Instantly upgrade your everyday rice with this incredibly fluffy and aromatic saffron rice. It’s a perfect complement to any dish.
Why you’ll love this recipe:
Cooked rice is a weekly staple in our house! It works pretty much with any meal, whether we’re having chicken, seafood, beef, curry- anything really!
But sometimes plain ol’ rice gets a little boring and doesn’t cut it for special occasions. Do you feel the same? That’s when this pretty, vibrant saffron rice comes to the rescue.
A pinch of saffron transforms a regular rice into special-occasion-worthy side dish! I especially like to serve saffron rice with seafood, like my steelhead trout.
Oh, did I mention how fluffy this rice is? And you don’t even need a special rice cooker to achieve that. I’ve cooked rice on the stovetop for my entire life and I have a tip or two to share with you in a bit. Don’t worry, you won’t burn it, I promise!
So, what’s the secret to perfectly fluffy rice?
- Use the correct amount of liquid. This is very important! Too much water, and you’ll get mushy rice. Too little water and you may burn the rice, or undercook it. My mom taught me that the liquid should come up about 1 inch above the rice (about the width of 2 fingers).
- Cook it covered and undisturbed low and slow. This means no peeking! First, bring the mixture to a boil over medium-high heat, and then immediately reduce the heat to low and let it cook gently for at least 15 minutes, still covered.
- Gently fluff the cooked rice with a wooden spoon or fork.
- Purchase high-quality saffron threads. There are many different kinds of saffron out there: Spanish, Indian, Afghan, etc. The origin isn’t that important though. What’s important is its color. High-quality saffron has a deep red color, without many yellow styles, which has no taste and only contributes dead weight. I like this Afghan saffron, but this Spanish one is pretty good too, both of these are the highest grade. I don’t suggest using saffron powder, because it’s difficult to determine its quality. If you wanna learn more about saffron, like how it’s harvested, the history, its grading system, read this article. It’s so interesting!
Before using saffron threads, you want to steep them in hot water, this step is also called blooming. It releases its sweet floral aroma and vibrant color.
How to make this flavor-packed rice:
We’re going to infuse the rice with lots of flavors. And I’m not just talking about saffron. First, we’ll toast the rice in melted butter for a few minutes to build the first layer of flavor.
Once the butter is fully absorbed, we’ll add stock for another layer of flavor along with steeped saffron.

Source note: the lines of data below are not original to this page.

Computed values

r2SCAN predicts that Ca₄GeO₈Si in Cmmm, no. 65 has a calculated lowest direct bandgap of 4.754 eV.
HSE06+D3(BJ) gives C₂H₈ClN₅O in P-1, no. 2 (-4.5% [001] uniaxial strain) a calculated lowest direct bandgap of 6.034 eV.
rVV10 gives C₂₂H₂₄S₂ in P-1, no. 2 (at 2 gigapascals) a calculated lowest direct bandgap of 2.389 eV.
GW (G₀W₀@r2SCAN) predicts that lead tin mercury sulfide (Pb₃SnHgS₅) in R3m, no. 160 has a calculated lowest direct bandgap of 0.749 eV.
HSE06 predicts that Be₂Mg₃Se₂Te₃ in Imm2, no. 44 has a calculated lowest direct bandgap of 2.902 eV.
HSE06 predicts that Br₂Cl₄HfRb₂ in C2/m, no. 12 (fixed Cs₂HfCl₄Br₂ cell) has a calculated lowest direct bandgap of 5.085 eV.
DSH gives cinnabar-type mercuric oxide ((10-10)-plane biaxial strain: -1.5%) a calculated lowest direct bandgap of 3.291 eV.
SCAN predicts that As₄BeMgPbSn in C2, no. 5 has a calculated lowest direct bandgap of 0.267 eV.
HSE06+D3 predicts that CO2 in R-3c (at 1 GPa) has a calculated lowest direct bandgap of 8.579 eV.
PBEsol gives Ag₂HgS₄Si in Pmn2₁, no. 31 ((001)-plane biaxial strain: -4.5%) a calculated lowest direct bandgap of 0.472 eV.
HSEsol predicts that lanthanum yttrium lutetium oxide (La₃YLu₂O₉) in P3m1, no. 156 ((10-10)-plane biaxial strain: -3%) has a calculated lowest direct bandgap of 5.135 eV.
mTASK gives As₂K₂Si in Ibam, no. 72 a calculated lowest direct bandgap of 2.906 eV.
B1WC predicts that vanadium cobalt iridium silicide (V₂CoIrSi₂) in P-4m2, no. 115 (-1% [110] uniaxial strain) has a calculated lowest direct bandgap of 1.338 eV.
DD-r2SCANH predicts that BaSeI in Immm has a calculated lowest direct bandgap of 3.936 eV.
HSE06 predicts that BiInS₃Se₂Sn₂ in Cm, no. 8 has a calculated lowest direct bandgap of 0.646 eV and a 50th-percentile optical transition energy of 2.249 eV.
HISS+SOC gives lithium lutetium niobium oxide (LiLu₂NbO₆) in P2₁/c, no. 14 ((010)-plane biaxial strain: +0.8%) a calculated lowest direct bandgap of 6.084 eV.
HSE06 predicts that IPSr₂ in R-3m, no. 166 (fixed Sr₂AsI cell) has a calculated lowest direct bandgap of 2.586 eV, a directionally averaged hole effective mass (harmonic mean) of 0.803 m₀, an arithmetic mean of the Voigt and Reuss shear moduli of 16.79 GPa, an E_VRH of 41.15 GPa, a C11 of 55.63 GPa and a C12 of 13.17 GPa.
RS-DDH predicts that BrCsI₆ in C2/m, no. 12 has a calculated lowest direct bandgap of 2.169 eV.
DD-RSH-CAM gives BaSnO3 in R-3 (at 20 GPa) a calculated lowest direct bandgap of 6.599 eV. In the lab, BaSnO3 (cubic perovskite, Pm-3m) at ambient pressure shows a smallest direct gap of 3.57 eV (single crystal, 300 K, STEM-EELS).
r2SCAN+D3(BJ) gives Tl2O in R-3m a calculated lowest direct bandgap of 0.924 eV.
HSE12s predicts that cesium sodium phosphide (CsNa₂P) in R3m, no. 160 has a calculated lowest direct bandgap of 0.634 eV.
HSE06+D3 predicts that indium monosulfide (InS) in P6₃/mmc, no. 194 (at 4 gigapascals) has a calculated lowest direct bandgap of 1.900 eV and a directionally averaged hole effective mass (harmonic mean) of 0.352 m₀. When InS (orthorhombic, Pnnm) at ambient pressure is measured, the smallest direct gap is 2.58 eV (single crystal, 10 K, optical absorption).
HSE06+D3(BJ) gives FI₃Sn in Pnma, no. 62 (at 4.5 gigapascals) a calculated lowest direct bandgap of 1.034 eV and a directionally averaged hole effective mass (harmonic mean) of 0.475 m₀.
TASK gives methane (CH₄) in I-43m, no. 217 (at 1 gigapascals) a calculated lowest direct bandgap of 11.39 eV.
HSE06 gives HgMg₂SSe₂ in Cmc2₁, no. 36 a calculated lowest direct bandgap of 2.578 eV.
HSE06 predicts that scandium gallium nitride (Sc₅GaN₆) in C2/m, no. 12 ((001)-plane biaxial strain: +3%) has a calculated lowest direct bandgap of 2.358 eV, a directionally averaged hole effective mass (harmonic mean) of 0.409 m₀ and a direction-averaged in-plane stress σip (positive for tension) of 13.85 GPa.
HSE06 predicts that Mo₃S₂Te₆W in Imm2, no. 44 ((010)-plane biaxial strain: +1.5%) has a calculated lowest direct bandgap of 0.712 eV.
HSEsol predicts that copper cobalt tin selenide (CuCoSnSe₄) in Imma, no. 74 ((001)-plane biaxial strain: +1%) has a calculated lowest direct bandgap of 0.751 eV.
MS2 gives LaCoO3 in R-3c (-0.5% biaxial strain in the (0001) plane) a calculated lowest direct bandgap of 1.069 eV. In experiments on unstrained LaCoO3 (rhombohedral distorted perovskite, R-3c), the band gap is 0.6 eV.
HSEsol gives silver yttrium sulfide (AgYS₂) in Amm2, no. 38 a calculated lowest direct bandgap of 2.647 eV.
HSEsol predicts that orthorhombic O₄SnW has a calculated lowest direct bandgap of 2.175 eV. As measured, O4SnW (β, cubic, P213) has a band gap of 2.6 eV.
PBEsol predicts that yttrium scandium gallium nitride (Y₃Sc₂GaN₆) in Pmm2, no. 25 (fixed Y₃Sc₂InN₆ cell) has a calculated lowest direct bandgap of 0.329 eV.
Calculated properties

| formula | symmetry | system | theory | remark | result | expt. |
|---|---|---|---|---|---|---|
| monoclinic Cd2Si2PAs3 | C2, monoclinic | - | DFT-LDA | - | calculated largest gap near E_F 0.721 eV; calculated E_gap (HOMO-LUMO) 0.721 eV | - |
| Pt5Se2S2 | Pc | - | HSE06 hybrid DFT | doubtful: it includes the strain energy of another functional's geometry | heat of formation -0.44 eV per atom | - |
| cubic Ni4PdS8 | F-43m, cubic | - | TASK | - | electronic density of states near the Fermi level (within about 0.4 eV) 0.445 states/eV per atom | - |
| Mn2ZnO6 | P-31m | - | MS-PBEl | - | electronic density of states near the Fermi level (within about 0.4 eV) 0.431 states/eV per atom; degree of spin polarisation around E_F 97.79 %; max. atomic spin moment m_s 2.450 Bohr magnetons | - |
| Ba2AgCu | P21/m | (010) surface, 4.6 Å film | r2SCAN+rVV10 | - | γ_surf 0.55 J m⁻² | - |
| cation-ordered rock-salt NbLi3O4 | - | Fe substitutional on Nb, sublattice concentration 1/4 | v2-sregTM | - | total magnetic moment per cell 3 Bohr magnetons; max. atomic spin moment m_s 2.205 Bohr magnetons | - |
| rock-salt MgSe | Fm-3m | - | HSE06 hybrid DFT | - | strong optical absorption onset E_onset at 10 μm⁻¹ 4.573 eV; reflectivity at 589 nm 18.52 %; refractive index at a wavelength of 589 nm 2.510; 589 nm extinction coefficient 0.000; refractive index at a wavelength of 193 nm 2.862; 193 nm extinction coefficient 2.789 | refractive index = 2.48 (halite type, at 589 nm) |
| rhombohedral SnSb2Te4 | R-3m, rhombohedral | Na substitutional on Sb, sublattice concentration 1/8 | rVV10 | - | ΔE_sub -0.78 eV | - |
| CaFeSn3 | I4mm | (100) surface, 9.4 Å film | r2SCAN meta-GGA | doubtful: the cells may differ in a second way, such as a distortion that only some of them made, so their differences needn't come from the stated change | vacuum work function 3.99 eV | - |
| V5RhPt4 | P4/mmm | (110) surface, 3.8 Å film | optB88-vdW | - | electronic density of states near the Fermi level (within about 0.2 eV) 1.320 states/eV per atom | - |
| tetragonal CoNb8 | I4/mmm, tetragonal | - | GGA-PBEsol | - | volume per atom 16.7 Å^3/atom | - |
| Mg4SiGeSe8 | F-43m | - | PET-MAD-S 1.6 (machine-learned potential) | - | Voigt–Reuss–Hill shear modulus 33.60 GPa; isotropic Young's modulus in the Voigt–Reuss–Hill (VRH) scheme 85.34 GPa; highest zone-center phonon frequency of the computed cell 372.8 cm^-1; E_mix (ref. Mg2SiSe4 and Mg2GeSe4, both Fd-3m) 1.077 meV/atom; Voigt-Reuss-Hill Poisson ratio ν_VRH 0.270; v_L (polycrystal) 4.947 km s⁻¹ | - |
| M-NbGdO4 | - | C substitutional on O (3-fold site), sublattice concentration 1/16 | GGA-PBEsol | doubtful: a label or description may not fit the structure that was computed | lattice constant a 7.778 angstrom; c-axis length 5.409 angstrom; average distance from the dopant site to its nearest neighbor 2.058 angstrom | - |
| Ca2WO5 | C2 | - | mBEEF | - | heat of formation -2.93 eV per atom | - |
| tetragonal MoZrBa2O6 | I4/mmm, tetragonal | neutral Ba-site vacancy, 30-atom simulation cell | r2SCAN meta-GGA | - | average outward displacement of the defect's nearest neighbors 0.038 angstrom; greatest distance moved by any host atom 0.090 angstrom | - |
| monoclinic Bi2Cu2LaS2O4 | C2/m, monoclinic | - | SG4 | - | electronic density of states near the Fermi level (within about 0.4 eV) 0.369 states/eV per atom | - |
| triclinic Zr4Hf2S3 | P-1, triclinic | - | r2SCAN meta-GGA | - | speed of sound (shear waves, polycrystal) 2.769 km s⁻¹; Θ_D (elastic) 339.8 K | - |
| orthorhombic Cu10MgSr | Pmmm, orthorhombic | Pd substitutional on Cu (site 4 of 5), sublattice concentration 1/40 | r2SCAN meta-GGA | - | electronic density of states near the Fermi level (within about 0.4 eV) 0.334 states/eV per atom | - |
| Fe3Co3Ga2 | Pmmm | neutral Co-on-Ga antisite, 32-atom cell, from the pure elements | GGA-PBEsol | - | defect formation enthalpy ΔH_f 0.80 eV | - |
| triclinic MoOI2Cl2 | P1, triclinic | - | r2SCAN+rVV10 | - | crystallographic density D_x 4.531 g/cm^3; average nearest-neighbor distance ⟨d_NN⟩ 2.243 angstrom; mean nearest-neighbour (NN) separation for chlorine 2.316 angstrom; mean nearest-neighbour (NN) separation for iodine 2.687 angstrom | - |
| (100) tetragonal Cu7Ag surface | I4/mmm, tetragonal | 5.5 Å slab | MACE-MPA-0 (machine-learned potential) | - | γ_surf 1.25 J m⁻² | - |
| Ca2SF2 | P-3m1 | (10-11) surface, 9.0 Å film | r2SCAN meta-GGA | - | γ_surf 1.31 J m⁻² | - |
| ilmenite-type ZnSiO3 | - | In substitutional on Zn, sublattice concentration 1/8 | HSE06 hybrid DFT | doubtful | total magnetic moment per cell 0.000 Bohr magnetons; max. atomic spin moment m_s 0.000 Bohr magnetons | - |
| monoclinic Ti4HfC2N3 | C2/m, monoclinic | - | r2SCAN+SOC | - | electronic density of states near the Fermi level (within about 0.2 eV) 0.320 states/eV per atom | - |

In the end, you’ll get such flavorful and vibrant rice that will complement any dish.
Can I make this recipe vegetarian?
Yes, just replace the chicken stock with vegetable stock.
Is there an alternative for basmati rice?
You can substitute jasmine rice in a pinch!
How to store leftover saffron rice:
Store in an airtight container for up to 4 days in the refrigerator. Reheat in the microwave until hot.
You can also freeze leftovers in freezer bags or airtight containers. You can add a small amount of water when reheating as it does get slightly dryer than fresh rice.
- 1/8 teaspoon saffron threads Note 1
- 2 tablespoons unsalted butter
- 1 cup (185g) basmati rice Note 2
- 1 ½ cups (360ml) low sodium chicken stock or vegetable stock
- ½ teaspoon coarse kosher salt
- To bloom saffron, put saffron threads in a small bowl. And add 2 tablespoons of boiling water. Let it to bloom for 10 minutes.
- Meanwhile, melt butter in a medium saucepan over medium high heat. (TIP: Make sure your saucepan has a tight-fitting lid. I use 2.5qt saucepan.)
- Add rice and cook it for 3-5 minutes, stirring constantly.
- Add stock, salt, and bloomed saffron with its water.
- Cover and bring it to a boil.
- Reduce heat to low and continue to cook until all the liquid is absorbed and rice is fully cooked, about 15 minutes. (NOTE: Don’t open the lid while rice is cooking.)
- Carefully fluff it with a wooden spoon, or fork, and serve.